The foundations of this body of law are the United Nations Charter and the Universal Declaration of Human Rights, adopted by the General Assembly in 1948. Since then, the UN has gradually expanded human rights law to encompass specific standards for women, children, disabled persons, minorities, migrant workers and other vulnerable groups. Rights have been extended through ground-breaking General Assembly decisions that have gradually established their universality, indivisibility and inter-relatedness with development and democracy.
The culture of human rights derives its greatest strength from the informed expectations of each individual. While the responsibility for the protection of human rights lies with states, the understanding, respect and expectation of rights by each individual is what gives them their daily resilience.
The culture of human rights must be a popular culture if it is to withstand the blows that will inevitably come and if it is to be truly owned at the national and sub-national levels. Education is the word we use to describe this process, and it deserves more attention. Everyone — international organisations, national institutions, courts, civil society organisations, media agencies and every individual member of society — must work harder at communicating the human rights story through all available means.
The significance of teaching human rights cannot be stressed enough. Human rights education is essential to the realisation of human rights and fundamental freedoms. Carefully designed training, dissemination and information programmes can have a catalytic effect on national, regional and international initiatives to promote and protect human rights and prevent human rights violations.
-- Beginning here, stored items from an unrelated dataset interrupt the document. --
Simulation summary

DFT (LDA) predicts that CrInO3 in Pna21, #33 (+2.4% biaxial strain in the (100) plane) has a theoretical band gap of 0.21 eV.

DFT (r2SCAN) gives Sn6SeTe5 in P2/m, #10 a theoretical band gap of 0.00 eV.

DFT (PBEsol) predicts that Nb2CO in R-3m (-1% uniaxial strain along [1-100]) has a theoretical band gap of 0.00 eV.

hybrid DFT (HSE06) predicts that PtSnS3Se in P3m1, #156 (-2.4% biaxial strain in the (0001) plane) has a theoretical band gap of 1.25 eV.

Calculated properties

r²SCAN run on Mn3Co4Al [Im-3m, no. 229] finished: total magnetic moment per atom = 1.51 μB per atom
r2SCAN+rVV10 run on Cs5Rb3Ca4Cl16 [Pmc21, no. 26] finished: total magnetic moment per atom = 0.00 μB per atom
r2SCAN+U run on LiHgMoF6 [P-31c, no. 163] finished: total magnetic moment per atom = 0.00 μB per atom
r²SCAN run on BaIrGe3 [I4mm] finished: total magnetic moment per atom = 0.00 μB per atom
r²SCAN run on CaCeNi4Al2 [P-6m2, no. 187] finished: total magnetic moment per atom = 0.00 μB per atom
HSE run on RbVMoCl6 [P3m1, no. 156] finished: total magnetic moment per atom = 0.00 μB per atom
r²SCAN run on Ta2BC [Cmcm] finished: total magnetic moment per atom = 0.00 μB per atom
GGA-PBE run on ZrMn2B2C [Cmmm, no. 65] finished: total magnetic moment per atom = 0.00 μB per atom
r2SCAN+rVV10 run on TlPbBr3 [R-3, no. 148] finished: total magnetic moment per atom = 0.00 μB per atom
r2SCAN+rVV10 run on CsRb4Cl5 [C2/m, no. 12] finished: total magnetic moment per atom = 0.00 μB per atom
r2SCAN+U run on Ni4TeO8 [P-1, no. 2] (remark: the magnetic order is undecided) finished: total magnetic moment per atom = 0.15 μB per atom
r2SCAN+rVV10 run on Tl2AuAsSe4 [I-42m] finished: total magnetic moment per atom = 0.00 μB per atom
r2SCAN+rVV10 run on double perovskite Ba2NiMoO6 finished: total magnetic moment per atom = 0.00 μB per atom
GGA-PBE run on hexagonal RbCrCl3 finished: total magnetic moment per atom = 0.00 μB per atom
r²SCAN run on Ca(O2)2 [P42/mnm, no. 136] finished: total magnetic moment per atom = 0.00 μB per atom
r2SCAN+rVV10 run on BiAuOBr2 [Cmme, no. 67] finished: total magnetic moment per atom = 0.00 μB per atom
r2SCAN+rVV10 run on SrCaCl2F2 [P4mm, no. 99] finished: total magnetic moment per atom = 0.00 μB per atom
r2SCAN+rVV10 run on KAl(CO3)2 [R-3c, no. 167] finished: total magnetic moment per atom = 0.00 μB per atom
r²SCAN run on HgF2 [P63/mmc] finished: total magnetic moment per atom = 0.00 μB per atom
GGA-PBE run on TaWB3 [Cmcm, no. 63] finished: total magnetic moment per atom = 0.00 μB per atom
r²SCAN run on MnBe3 [P4/mmm, no. 123] finished: total magnetic moment per atom = 0.00 μB per atom
GGA-PBE run on Mn3NiPd2 [P4/mmm, no. 123] finished: total magnetic moment per atom = 0.00 μB per atom
r2SCANh run on K2Mn2V9O17 [P1, no. 1] finished: total magnetic moment per atom = 0.23 μB per atom
r²SCAN run on WReB [Fmmm, no. 69] finished: total magnetic moment per atom = 0.00 μB per atom
r2SCAN+D4 run on TeSe2 [P-3m1, no. 164] finished: total magnetic moment per atom = 0.00 μB per atom
r²SCAN run on CsMgNbO4 [F-43m, no. 216] finished: total magnetic moment per atom = 0.00 μB per atom
r²SCAN run on TlSbO3 [P-31c, no. 163] finished: total magnetic moment per atom = 0.00 μB per atom
HSE run on Al(CO3)(OH)·H2O [Cc, no. 9] finished: total magnetic moment per atom = 0.00 μB per atom
r²SCAN run on Nb6IrSi [Pm-3, no. 200] finished: total magnetic moment per atom = 0.00 μB per atom
r²SCAN run on Cs3Mn4Co4As7 [P4/mmm, no. 123] finished: total magnetic moment per atom = 0.09 μB per atom
r²SCAN run on Zr2MnFe3 [P63/mmc, no. 194] finished: total magnetic moment per atom = 1.22 μB per atom
r²SCAN run on Ti4Ta3V [Im-3m] finished: total magnetic moment per atom = 0.00 μB per atom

But human rights education should involve more than the provision of information. It should constitute a comprehensive, life-long process by which people at all levels of development and in all societies learn respect for the dignity of others.
Human rights education is key to changing attitudes and behaviour based on racism, racial discrimination, xenophobia and related intolerance and to promoting tolerance and respect for diversity. One cannot overemphasise these values which are enshrined in the UN Charter and in the international organisation’s cherished objectives.
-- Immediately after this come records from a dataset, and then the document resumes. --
DFT results

At the HSE06 level, Ti4Al3 (P6/mmm) (-1% uniaxial strain along [11-20]) shows a calculated band gap of 0.00 eV.
According to PBEsol, NiIr₂Se₄ (C2/m, No. 12) has a volume of 17.7 Å³ per atom.
At the r2SCAN level, Ti₂Nb₂AgCu₅ (P4mm, No. 99) shows a net moment of 0.12 μB per atom.
At the PBEsol level, Zr₅TaGe₄ (P4/m, No. 83) (ε_biax = +2% in the (001) plane) shows a volume of 18.8 Å³ per atom.
At the PBEsol level, ZnN6 (C2) (-2% biaxial strain in the (001) plane) (remark: doubtful) shows a mean electron mass of 1.21 electron masses.
According to HISS, Ti6CuRhPt4 (Cmmm) (remark: doubtful: it includes the strain energy of another functional's geometry) has an energy relative to the I4/mmm order of -13.65 meV/atom.
According to PBEsol, In2Ge2S7 (Fd-3m) (at 8 GPa) has a volume of 18.7 Å³ per atom.
At the PBEsol level, Pb₃Sn₂Se₅ (I4/mmm, No. 139) (ε_biax = -0.5% in the (001) plane) shows an energy relative to the unstrained cell of 0.690 meV/atom and a mean in-plane stress, positive in tension of -0.771 GPa.
According to r2SCAN+D3(BJ), MgHg₂ZnO₄ (Pmm2, No. 25) (at the lattice parameters of MgCd₂ZnO₄) has a density of states within about 0.2 eV of the Fermi level of 0.121 states/eV per atom.
At the PET-MAD-S 1.6 (machine-learned potential) level, Li₆Sr₄TaNbN₈ (C2, No. 5) shows a volume of 14.2 Å³ per atom.
At the LDA level, FeWS₂Se₂ (C2/m, No. 12) (at the lattice parameters of SnWS₂Se₂) shows a net moment of 0.48 μB per atom.
According to PET-OMat-S (machine-learned potential), Ta₃WS₆ (R3, No. 146) has a lowest optical phonon at the zone centre (negative if imaginary) of 71.43 cm⁻¹.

With PBEsol+DMFT, we obtain for rhombohedral K4MnBr6 (space group R-3c, No. 167) a maximum long-time d-shell magnetic moment in the paramagnetic phase of 4.879 μ_B and a maximum instantaneous local moment of a d shell of 4.891 μ_B.

With DFT-r2SCAN, we obtain for a (100)-oriented surface of tetragonal CdSnWO6 (space group P42nm, No. 102) (4.8 Å film) a calculated smallest direct gap of 3.132 eV.

Calculations on monoclinic LiAg5Sc2Bi4 (space group C2/m, No. 12) with DFT-PBEsol yield a ΔH_mix relative to Li3ScBi2 (P-3m1) and Ag3ScBi2 (P-3m1) of -11.54 meV atom⁻¹.

With MEAM (force field), we obtain for monoclinic Co2Ni3Al2 (space group C2/m, No. 12) an average volume per atom of 11.6 Å³ per atom.

Calculations on a sheet of monoclinic BiRhBr6 (space group C2, No. 5) (3 layers) with rVV10 (remark: doubtful) yield a hole conductivity effective mass (directional harmonic mean) of 2.387 m₀.

Calculations on hexagonal PdCu3Ga3 (space group P63/m, No. 176) with DFT-r2SCAN yield an a of 7.218 angstrom, a unit-cell parameter c of 4.183 angstrom, a ρ of 8.908 g/cc, an avg. NN distance r_NN of 2.563 angstrom and a min. internuclear distance of 2.541 angstrom.

With PET-MAD-S 1.6 (machine-learned potential), we obtain for the (100) surface of RuZn3 (space group I4/mmm) (5.6 Å film) an E_surf of 1.78 J/m².

Calculations on tetragonal TaW4Ir5 (space group P4/mmm, No. 123) with DFT-HSE06 (remark: doubtful: it includes the strain energy of another functional's geometry) yield a formation energy of -0.41 eV atom⁻¹.

Calculations on a (100)-oriented surface of tetragonal LaNiAgSi2 (space group P4/nmm, No. 129) (4.2 Å film) with r²SCAN+rVV10 yield an E_surf of 1.55 J/m².

Calculations on trigonal In5GaP5As (space group P3m1, No. 156) with DFT-r2SCAN yield an a of 4.148 angstrom and a unit-cell parameter c of 20.35 angstrom.

With DFT (LDA), we obtain for a sheet of tetragonal TaSiTe (space group P4/nmm, No. 129) (1 layer) (remark: doubtful: it includes the strain energy of another functional's geometry) a formation energy of -0.39 eV atom⁻¹.

With DFT-HSE06, we obtain for a neutral Zn vacancy (4-fold site) in La2Cu4Zn3Ga (space group P-4m2) (30-atom cell, from the pure elements) (remark: doubtful: it includes the strain energy of another functional's geometry) a formation energy E_f of 0.90 eV.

Calculated properties

MnO2 [P42/m]; HSE06; calculated band gap: 3.2 eV; vs experiment: MnO2 (P42/mnm): band gap = 0.26 eV (powder)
Calculated properties

Q: What does DFT (PBEsol) give for SnC2N4 in Pn-3m (remark: without LO-TO splitting)?
A: The top zone-centre optical mode is 2375 cm⁻¹.

Task: estimate the DFT (PBEsol) result for Ta₄ON in I-4m2 (remark: without LO-TO splitting).
Answer: top zone-centre optical mode 605 cm⁻¹

Q: What does DFT (PBEsol) give for CaO2 in Pa-3 (remark: without LO-TO splitting)?
A: The top zone-centre optical mode is 900 cm⁻¹.

Task: estimate the DFT (r2SCAN) result for Au2AgIn2Sn in P-4m2 (-0.75% biaxial strain in the (001) plane) (remark: without LO-TO splitting).
Answer: top zone-centre optical mode 150 cm⁻¹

Calculated properties

r²SCAN+rVV10 gives NbAgRb2S4 (No. 70) a vibrational contribution to the free energy at 50 K of 30 meV atom⁻¹, a vibrational contribution to the free energy at 100 K of 23 meV atom⁻¹, a vibrational contribution to the free energy at 200 K of -2 meV atom⁻¹, a vibrational contribution to the free energy at 298 K of -37 meV atom⁻¹, a vibrational contribution to the free energy at 600 K of -189 meV atom⁻¹ and a vibrational contribution to the free energy at 1000 K of -449 meV atom⁻¹.
r²SCAN gives orthorhombic-I HfO2 a vibrational contribution to the free energy at 50 K of 68 meV atom⁻¹, a vibrational contribution to the free energy at 100 K of 67 meV atom⁻¹, a vibrational contribution to the free energy at 200 K of 59 meV atom⁻¹, a vibrational contribution to the free energy at 298 K of 43 meV atom⁻¹, a vibrational contribution to the free energy at 600 K of -40 meV atom⁻¹ and a vibrational contribution to the free energy at 1000 K of -205 meV atom⁻¹.
r²SCAN+rVV10 gives AuYCaTe3 (No. 11) a vibrational contribution to the free energy at 50 K of 17 meV atom⁻¹, a vibrational contribution to the free energy at 100 K of 9 meV atom⁻¹, a vibrational contribution to the free energy at 200 K of -22 meV atom⁻¹, a vibrational contribution to the free energy at 298 K of -65 meV atom⁻¹, a vibrational contribution to the free energy at 600 K of -241 meV atom⁻¹ and a vibrational contribution to the free energy at 1000 K of -534 meV atom⁻¹.
r²SCAN+U gives natisite-type VLi2SiO5 a vibrational contribution to the free energy at 50 K of 84 meV atom⁻¹, a vibrational contribution to the free energy at 100 K of 83 meV atom⁻¹, a vibrational contribution to the free energy at 200 K of 76 meV atom⁻¹, a vibrational contribution to the free energy at 298 K of 64 meV atom⁻¹, a vibrational contribution to the free energy at 600 K of -8 meV atom⁻¹ and a vibrational contribution to the free energy at 1000 K of -156 meV atom⁻¹.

First-principles data

At the HSE06 on r²SCAN geometries level, an O atom (bonded to 3 In and 1 Ga; 2.72 Å from the defect) at interstitial H (charge -1; as a hydroxyl; nearest metals Zn at 2.3 Å, Zn at 2.4 Å, Ga at 2.5 Å, Ga at 2.6 Å and In at 2.6 Å) in amorphous In-Ga-Zn oxide (In:Ga:Zn = 3:1:1) (remark: such values missed their lab check; a learned potential made the glass; it may ionize in a larger cell; metals trap two of the electrons, and in HSE06 such forms are almost never as stable as charge +1; the sign means little, as η is near 1) shows a ¹⁷O NMR quadrupolar coupling parameter C_Q of -2.42 MHz.
According to PBE0-D3(BJ), gaseous [AgEt]2 has a minimum Ag-C distance from the central atom to a ligand of 2.100 Å, a longest Ag-C bond length, centre to ligand of 2.501 Å, a central Ag atomic charge from intrinsic atomic orbitals of 0.34 e, a Q_Bader of the central Ag of 0.20 e and a r(M···M) between the two central atoms of 2.671 Å.
According to r²SCAN ΔSCF on r²SCAN+rVV10 geometries, F-terminated Si(111) (one F per top-layer Si atom) (remark: an idealized termination) has an E_B(Si 2p3/2) (interior site ~5 Å deep, E_vac = 0, calibrated to one experimental line) of 105.99 eV.
According to HSE06 on r²SCAN geometries, a Zn atom (bonded to 4 O at 1.94 to 2.05 Å) in amorphous-phase InGaZnO4 (sample 1, generated by quenching, no defect introduced) (remark: such values missed their lab check; a learned potential made the glass) has a ⁶⁷Zn NQCC (C_Q) of -18.1 MHz.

Every society needs shared values: for our global society, respect for equal human rights is that value. We may have different religions, different languages and skin colours — but we all belong to one human race. We are part of the same human family — and when one part of that family does well, we all do better.
India has been a close partner of the UN in supporting human rights and its related systems. Even in 1948, India took an active part in the drafting of the Universal Declaration on Human Rights, and it is a signatory to the six core human rights covenants. India has advocated an integrated approach that gives equal emphasis to all human rights, based on their indivisibility and universality, which reinforces the relationship between democracy, development, human rights and international cooperation for development.
India is also one of the world’s biggest laboratories for human rights education. The study of human rights is being integrated in the formal school system from the secondary level. From none nearly a decade or so ago, today the national University Grants Commission of India supports human rights courses in as many as 50 colleges in 26 universities. The courts, educated and aware of international obligations to human rights jurisprudence, are increasingly adjudicating cases with a pro-human rights vision. The media and a wide array of NGOs are alert to human rights violations. As a result of all this, human rights awareness is growing in India.
The next challenge is the frontier of human rights jobs. Human rights graduates, empowered with new degrees and with new knowledge and skills, will seek new opportunities and demand integration in the workplace. Just like psychological counsellors or human resource specialists are today mainstreamed in an array of professions — jobs for human rights specialists will be the next frontier.